■ Brief 1: Consider the text on the audit of NARA's management control program. For each statement, say whether it agrees with that text, answering yes or no and quoting the deciding words exactly: (a) The head of each agency must prepare a statement on the adequacy of its control systems every year. (b) The OIG performs its review once every two years. (c) OMB Circular A-123 (Revised) leaves identified material weaknesses out of the report on internal control.
■ Brief 2: List every abbreviation made up of three or more capital letters in the text on the audit of NARA's management control program, including its title. Give each one once, without any possessive ending, in order of first appearance.

■ Passage for review:
::::::::
Audit of NARA's Fiscal Year 2007 Management Control Program

The Federal Managers' Financial Integrity Act (FMFIA) of 1982 (Public Law 97-255) requires ongoing evaluations and reports of the adequacy of internal accounting and administrative control of each executive agency. The Act requires the head of each agency to annually prepare a statement on the adequacy of the agency's systems of internal accounting and administrative control. OMB Circular A-123 (Revised), Management's Responsibility for Internal Control, contains guidance for implementing FMFIA and requires management to annually report on internal control in its Performance and Accountability Report (PAR), including a report on identified material weaknesses and corrective actions. It also provides that the agency head, in preparing the annual assurance statement, should consider input from the Office of Inspector General.

Annually, the OIG performs a review to ensure that agency managers continuously monitor and improve the effectiveness of internal controls associated with their programs. This continuous monitoring in conjunction with other periodic evaluations provides the basis for the agency head's annual assessment of, and report on, internal controls as required by FMFIA.
::::::::
■ Data provided:
First-principles data

Q: What does r²SCAN+rVV10 give for CuPS [P3₁]?
A: The mass density is 4.12 g/cm3 and the cohesive energy per atom is 3.87 eV per atom.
::::::::
■ Written solution 1:
(a) Yes: "requires the head of each agency to annually prepare a statement on the adequacy of the agency's systems of internal accounting and administrative control".
(b) No: "Annually, the OIG performs a review".
(c) No: "including a report on identified material weaknesses and corrective actions".

■ Written solution 2: NARA, FMFIA, OMB, PAR, OIG